Static lookup table mapping team_id to arena city, UTC offset (standard time), latitude, and longitude. Covers all 32 current NHL teams plus historical franchises (Atlanta Thrashers, original Phoenix Coyotes, etc.).

Backfill status (backfill_status.py)

CLI tool for inspecting database completeness:

cd src
python backfill_status.py [--log-path PATH] [--tail-lines N]

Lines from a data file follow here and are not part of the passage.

Rb6 0.00016 -0.00012 0.00073
Tl1 -0.00139 -0.00274 -0.00433
Tl2 0.00311 -0.00261 0.00064
Tl3 0.00170 0.01386 -0.01145
Tl4 -0.00439 0.00948 -0.00534
Tl5 0.00068 -0.00096 -0.00300
Tl6 -0.00334 0.00783 0.00998
Hg1 0.00312 -0.00327 -0.00298
Hg2 0.00107 -0.00290 -0.00158
Hg3 0.00349 -0.00235 0.00941
Hg4 -0.00247 -0.00193 0.00005
Hg5 -0.00486 0.00934 -0.00158
Hg6 0.02628 0.01561 -0.01361
Hg7 0.00033 0.00044 0.00237
Au1 -0.00036 0.00022 -0.00055
Au2 -0.00504 -0.00048 0.00225
Au3 0.00012 -0.00070 -0.00283
Au4 -0.00012 -0.00033 0.00128
Au5 -0.00052 0.00334 -0.00400
Au6 0.00095 0.00443 0.00040
Au7 0.00120 0.00032 -0.00013
F1 0.00122 0.00583 -0.00395
F2 -0.00064 -0.00243 0.00422
F3 -0.00028 -0.00156 0.00355
F4 0.00371 -0.00288 0.00151
F5 0.00029 0.00193 0.00097
F6 0.00017 -0.00081 0.00104
F7 -0.00396 -0.00129 0.00126
F8 -0.00188 -0.00128 0.00349
F9 0.00059 -0.00436 -0.00538
F10 -0.00055 -0.00171 0.00139
F11 -0.00381 -0.00257 0.00174
F12 0.00138 0.00093 0.00076
F13 0.00318 0.00101 -0.00411
F14 0.00104 -0.00433 -0.00197
F15 -0.00609 -0.00679 0.01141
F16 -0.00053 -0.00100 -0.00084
F17 -0.01747 -0.03390 0.01442
F18 -0.00082 0.00358 -0.00169
F19 -0.00102 0.00275 0.00036
F20 0.00066 0.00067 0.00209
F21 -0.00162 0.00214 0.00165
F22 -0.00033 -0.00102 0.00187
F23 -0.00063 0.00051 0.00212
F24 0.00287 0.00229 -0.00075
F25 0.00422 0.00255 0.00633
F26 0.00067 0.00040 -0.00224
F27 -0.00145 0.00021 0.00417
F28 -0.00059 -0.00203 -0.00235
F29 -0.00390 0.00383 -0.00135
F30 -0.00224 -0.01064 -0.00176
F31 0.00157 0.00485 -0.00010
F32 -0.00010 0.00064 -0.00282

F17 moved by -0.00117 -0.01495 0.00002
K1 0.00001 0.00065 0.00025
K2 -0.00014 0.00057 -0.00194
K3 0.00113 -0.00079 0.00006
K4 -0.00189 -0.00242 0.00131
K5 -0.00087 -0.00200 0.00148
K6 -0.00448 -0.00648 -0.00299
Rb1 0.00655 0.00053 -0.00259
Rb2 0.00020 0.00113 -0.00077
Rb3 -0.00077 -0.00196 -0.00123
Rb4 0.00242 0.00175 -0.00329
Rb5 -0.00181 -0.00012 -0.00104
Rb6 0.00025 -0.00094 -0.00070
Tl1 -0.00146 -0.00339 -0.00422
Tl2 0.00318 -0.00285 0.00035
Tl3 0.00187 0.01517 -0.01449
Tl4 0.00159 0.00824 0.01624
Tl5 -0.00084 0.00012 -0.00087
Tl6 -0.00327 0.00746 0.00780
Hg1 -0.00110 0.00482 -0.00080
Hg2 -0.00036 0.00172 -0.00111
Hg3 0.00219 -0.00193 0.00772
Hg4 -0.00121 0.00432 0.00199
Hg5 0.00615 -0.01379 -0.00001
Hg6 -0.02850 -0.01448 0.01344
Hg7 0.00064 0.00200 0.00213
Au1 -0.00041 -0.00017 -0.00071
Au2 0.00455 -0.00071 -0.00004
Au3 -0.00189 -0.00058 -0.00242
Au4 0.00025 0.00101 -0.00058
Au5 0.00284 -0.00201 0.00320
Au6 0.00082 -0.00255 0.00034
Au7 0.00053 0.00072 0.00058
F1 0.00097 0.00558 -0.00336
F2 0.00046 0.00240 -0.00261
F3 -0.00034 -0.00166 0.00472
F4 0.00393 -0.00336 0.00216
F5 0.00011 -0.00152 -0.00071
F6 0.00027 0.00028 0.00048
F7 -0.00390 -0.00140 0.00239
F8 0.00292 0.00047 -0.00129
F9 0.00200 -0.00483 -0.00794
F10 0.00080 0.00065 -0.00030
F11 -0.00381 -0.00452 0.00077
F12 0.00148 0.00098 0.00065
F13 0.00325 0.00119 -0.00328
F14 0.00063 -0.00339 -0.00055
F15 -0.00628 -0.00715 0.01207
F16 -0.00051 -0.00186 -0.00070
F17 0.01501 0.03517 -0.01333
F18 -0.00064 0.00329 -0.00127
F19 0.00108 -0.00176 0.00177
F20 0.00136 -0.00044 0.00069
F21 -0.00172 0.00215 0.00182
F22 -0.00037 -0.00100 0.00217
F23 -0.00059 -0.00090 0.00181
F24 0.00284 0.00237 -0.00071
F25 -0.00130 -0.00848 -0.00360
F26 -0.00043 -0.00064 0.00100
F27 0.00143 -0.00178 -0.00383
F28 -0.00049 -0.00160 -0.00227
F29 -0.00397 0.00384 -0.00120
F30 -0.00222 -0.00969 -0.00137
F31 0.00168 0.00517 0.00088
F32 0.00020 -0.00059 -0.00210

F17 moved by 0.00260 0.00472 0.01400
K1 -0.00018 -0.00052 -0.00045
K2 -0.00025 0.00014 -0.00146
K3 0.00118 -0.00112 -0.00109
K4 0.00067 0.00187 0.00158
K5 -0.00085 -0.00227 0.00127
K6 -0.00451 -0.00653 -0.00326
Rb1 0.00654 0.00061 -0.00289
Rb2 0.00015 0.00093 -0.00148
Rb3 0.00209 0.00012 0.00638
Rb4 0.00244 0.00184 -0.00363
Rb5 -0.00185 -0.00083 -0.00164
Rb6 0.00051 -0.00006 -0.00119
Tl1 -0.00137 -0.00302 -0.00557
Tl2 0.00306 -0.00338 -0.00124
Tl3 0.00166 0.01646 -0.01482
Tl4 0.00313 0.00862 0.00424
Tl5 0.00013 -0.00285 -0.00043
Tl6 -0.00356 0.00794 0.00756
Hg1 0.00200 0.00009 0.00015
Hg2 -0.00044 0.00066 0.00025
Hg3 0.00257 -0.00164 0.00763
Hg4 -0.00265 0.00054 0.00197
Hg5 0.00239 -0.00605 0.00239
Hg6 -0.01592 -0.00241 0.01415
Hg7 0.00019 0.00087 0.00225
Au1 -0.00066 0.00034 -0.00124
Au2 0.00222 0.00072 0.00227
Au3 -0.00045 -0.00105 -0.00249
Au4 -0.00022 -0.00022 0.00097
Au5 0.00234 -0.00087 0.00315
Au6 0.00169 0.00213 0.00001
Au7 0.00112 0.00065 0.00044
F1 0.00096 0.00557 -0.00308
F2 -0.00553 0.00581 0.00736
F3 -0.00015 -0.00250 0.00573
F4 0.00392 -0.00358 0.00220
F5 0.00033 -0.00054 -0.00103
F6 0.00072 0.00161 0.00007
F7 -0.00383 -0.00154 0.00258
F8 0.00086 -0.00072 -0.00223
F9 -0.00102 -0.00395 -0.00254
F10 0.00075 0.00095 -0.00139
F11 -0.00324 -0.00252 0.00085
F12 0.00160 0.00112 0.00148
F13 0.00332 0.00078 -0.00361
F14 0.00053 -0.00384 -0.00065
F15 -0.00636 -0.00739 0.01224
F16 -0.00075 -0.00199 -0.00136
F17 0.00779 -0.00097 -0.03809
F18 -0.00062 0.00312 -0.00125
F19 0.00046 -0.00193 0.00057
F20 0.00048 0.00032 0.00093
F21 -0.00184 0.00232 0.00232
F22 -0.00035 -0.00091 0.00256
F23 -0.00033 -0.00022 0.00144
F24 0.00284 0.00253 -0.00022
F25 0.00256 -0.00112 0.00193
F26 0.00087 -0.00177 0.00046
F27 -0.00210 0.00168 0.00333
F28 -0.00043 -0.00127 -0.00128
F29 -0.00410 0.00401 -0.00082
F30 -0.00208 -0.01028 -0.00107
F31 0.00168 0.00508 0.00122
F32 -0.00012 0.00044 -0.00240

F17 moved by -0.00260 -0.00472 -0.01400
K1 -0.00014 0.00169 0.00027
K2 -0.00026 -0.00069 -0.00207
K3 0.00119 -0.00051 0.00037
K4 0.00024 -0.00005 -0.00314
K5 -0.00084 -0.00213 0.00173
K6 -0.00444 -0.00662 -0.00210
Rb1 0.00652 0.00043 -0.00169
Rb2 0.00030 0.00185 0.00038
Rb3 -0.00236 -0.00093 -0.00642
Rb4 0.00239 0.00147 -0.00207
Rb5 -0.00170 0.00001 -0.00047
Rb6 -0.00011 -0.00101 0.00122
Tl1 -0.00147 -0.00310 -0.00298
Tl2 0.00323 -0.00208 0.00225
Tl3 0.00192 0.01254 -0.01111
Tl4 -0.00563 0.00925 0.00712
Tl5 -0.00028 0.00204 -0.00347
Tl6 -0.00306 0.00737 0.01023
Hg1 -0.00002 0.00150 -0.00390
Hg2 0.00114 -0.00182 -0.00296
Hg3 0.00312 -0.00263 0.00950
Hg4 -0.00102 0.00189 0.00009
Hg5 -0.00158 0.00210 -0.00388
Hg6 0.01416 0.00335 -0.01472
Hg7 0.00077 0.00157 0.00226
Au1 -0.00011 -0.00030 -0.00002
Au2 -0.00270 -0.00195 -0.00003
Au3 -0.00130 -0.00024 -0.00276
Au4 0.00035 0.00090 -0.00027
Au5 -0.00004 0.00217 -0.00397
Au6 0.00010 -0.00013 0.00071
Au7 0.00063 0.00041 0.00001
F1 0.00122 0.00585 -0.00424
F2 0.00555 -0.00599 -0.00599
F3 -0.00047 -0.00070 0.00252
F4 0.00372 -0.00266 0.00147
F5 0.00006 0.00094 0.00129
F6 -0.00028 -0.00218 0.00146
F7 -0.00403 -0.00114 0.00106
F8 0.00023 -0.00008 0.00443
F9 0.00355 -0.00525 -0.01073
F10 -0.00052 -0.00204 0.00249
F11 -0.00437 -0.00455 0.00165
F12 0.00126 0.00079 -0.00007
F13 0.00311 0.00142 -0.00379
F14 0.00113 -0.00388 -0.00187
F15 -0.00600 -0.00654 0.01124
F16 -0.00028 -0.00086 -0.00017
F17 -0.00999 0.00198 0.03962
F18 -0.00084 0.00374 -0.00171
F19 -0.00038 0.00291 0.00159
F20 0.00153 -0.00009 0.00186
F21 -0.00150 0.00198 0.00114
F22 -0.00035 -0.00112 0.00147
F23 -0.00090 -0.00019 0.00250
F24 0.00286 0.00213 -0.00125
F25 0.00031 -0.00502 0.00071
F26 -0.00066 0.00156 -0.00169
F27 0.00204 -0.00316 -0.00294
F28 -0.00065 -0.00236 -0.00335
F29 -0.00377 0.00366 -0.00173
F30 -0.00238 -0.01006 -0.00207
F31 0.00156 0.00495 -0.00045
F32 0.00022 -0.00037 -0.00252

F18 moved by 0.01500 -0.00001 -0.00002
K1 -0.00015 0.00052 0.00006
K2 -0.00030 -0.00031 -0.00163
K3 0.00147 0.00013 -0.00069
K4 0.00042 0.00103 -0.00082
K5 -0.00084 -0.00226 0.00175
K6 0.00298 -0.00733 0.00255
Rb1 0.00666 0.00040 -0.00233
Rb2 -0.00003 0.00140 -0.00025
Rb3 0.00005 -0.00030 0.00033
Rb4 0.00332 0.00242 -0.00212
Rb5 0.00466 0.00656 -0.00415
Rb6 0.00034 -0.00046 0.00015
Tl1 -0.00177 -0.00339 -0.00414
Tl2 0.00400 -0.00273 0.00074
Tl3 0.00112 0.01453 -0.01220
Tl4 -0.00167 0.00896 0.00476
Tl5 -0.00015 -0.00111 -0.00172
Tl6 -0.00537 0.00888 0.00859
Hg1 0.00131 0.00148 -0.00172
Hg2 0.00038 -0.00050 -0.00091
Hg3 0.00469 0.00151 0.00823
Hg4 -0.00115 0.00082 0.00118
Hg5 0.00033 -0.00200 -0.00079
Hg6 -0.00065 0.00112 -0.00033
Hg7 0.01661 -0.00220 -0.02421
Au1 -0.00148 -0.00038 -0.00369
Au2 -0.00025 -0.00026 0.00010
Au3 -0.00023 0.00023 -0.00399
Au4 -0.00016 0.00126 -0.00047
Au5 0.00161 0.00025 0.00029
Au6 0.00090 0.00137 0.00008
Au7 -0.00089 -0.00002 0.00368
F1 0.00113 0.01170 -0.00200
F2 -0.00010 0.00000 0.00065
F3 -0.00010 -0.00168 0.00369
F4 0.00375 -0.00307 0.00172
F5 -0.00008 0.00043 0.00038
F6 0.00022 -0.00022 0.00068
F7 -0.00327 -0.00155 0.00192
F8 0.00030 -0.00098 0.00111
F9 0.00191 -0.00331 -0.00553
F10 0.00024 -0.00053 0.00068
F11 -0.00540 -0.00476 0.00131
F12 0.00078 0.00141 0.00042
F13 0.01585 -0.00306 -0.00301
F14 0.00083 -0.00407 -0.00033
F15 -0.00591 -0.00732 0.01111
F16 -0.00073 -0.00156 -0.00146
F17 -0.00113 0.00050 0.00076
F18 -0.05196 -0.00323 0.02133
F19 0.00039 0.00000 0.00065
F20 0.00092 0.00019 0.00128
F21 -0.00098 0.00143 0.00186
F22 -0.00180 -0.00051 0.00131
F23 -0.00045 0.00024 0.00166
F24 0.00291 0.00246 -0.00097
F25 0.00157 -0.00331 0.00156
F26 0.00013 -0.00017 -0.00072
F27 0.00026 -0.00107 0.00024
F28 -0.00065 -0.00192 -0.00253
F29 -0.00392 0.00388 -0.00141
F30 -0.00211 -0.00996 -0.00135
F31 0.00244 0.00550 0.00122
F32 0.00924 -0.00506 -0.00252

F18 moved by -0.01500 0.00001 0.00002
K1 -0.00016 0.00063 -0.00024
K2 -0.00021 -0.00025 -0.00189
K3 0.00092 -0.00176 -0.00002
K4 0.00048 0.00080 -0.00073
K5 -0.00085 -0.00214 0.00125
K6 -0.01142 -0.00586 -0.00746
Rb1 0.00641 0.00065 -0.00225
Rb2 0.00047 0.00138 -0.00087
Rb3 0.00000 -0.00057 0.00017
Rb4 0.00147 0.00092 -0.00354
Rb5 -0.00851 -0.00782 0.00217
Rb6 0.00007 -0.00060 -0.00012
Tl1 -0.00107 -0.00272 -0.00442
Tl2 0.00230 -0.00274 0.00025
Tl3 0.00245 0.01448 -0.01375
Tl4 -0.00109 0.00869 0.00621
Tl5 0.00000 0.00027 -0.00217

Reports raw game table count, metadata/shot event/game context row counts, how many games are missing derived data, last completed collection date, and the tail of the backfill log.

Security

  • All dynamic SQL identifiers are validated through _quote_identifier (rejects non-word characters)
  • Column names from dict keys in insert_data are validated before use in queries
  • All values use parameterized queries (? placeholders)

Requirements

  • Python 3.8+
  • SQLite (included with standard Python)
  • requests (runtime), pytest (testing) — see requirements.txt

Installation

pip install -r requirements.txt

Usage

cd src
python main.py

Scrapes from 2007-10-03 through today, storing results in nhl_data.db. The scraper automatically resumes from where it left off on subsequent runs.

Notebooks

The notebooks/ directory contains Jupyter analysis notebooks for the xG model Phase 2 signal validation work. Each notebook connects to nhl_data.db and reads from the derived tables (shot_events, game_context). Run backfill_status.py first to confirm derived tables are populated before opening a notebook.

Notebook Phase Topic
rest_travel_analysis.ipynb Phase 2 Area 1 Rest days, back-to-back, travel distance, timezone effects on shot quality
zone_start_signal.ipynb Phase 2 Area 2 Faceoff zone code as a zone-deployment proxy
faceoff_decay_analysis.ipynb Phase 2 Area 3 Shot quality decay by time since faceoff, separated by zone
venue_bias_analysis.ipynb Phase 2 Area 4 Scorekeeper bias detection by venue

Testing

python3 -m venv /tmp/test-venv && /tmp/test-venv/bin/pip install -q pytest requests
/tmp/test-venv/bin/python -m pytest -q

Or if the venv already exists:

/tmp/test-venv/bin/python -m pytest -q

243 tests covering:

  • Raw table creation, deduplication, and unique constraints
  • Collection log idempotency (incomplete dates, retries, resume logic)
  • Player-schema phases (dimensions, fact table, feature table, quality checks)
  • xG shot events (DDL, validation paths, NULL coordinate handling, version-aware backfill)
  • xG feature extraction (coordinate normalization, distance/angle, score/manpower state, faceoff recency, rest/travel)
  • Game context extraction and backfill
  • NHL API parsing, error paths, rate limiting, and session reuse
  • Scraper loop pagination, date filtering, and resume behavior

No live NHL API calls are made during tests.

Notes

  • A full historical scrape issues many API requests; the built-in rate limiter spaces game API calls by 2 seconds.
  • HTTP connections are reused via requests.Session to reduce TCP/TLS overhead.
  • All SQL identifiers from external input are validated before use.
  • Derived tables (shot_events, game_context, player_game_features) store a schema version column so stale rows are automatically detected and replaced when the extraction logic changes.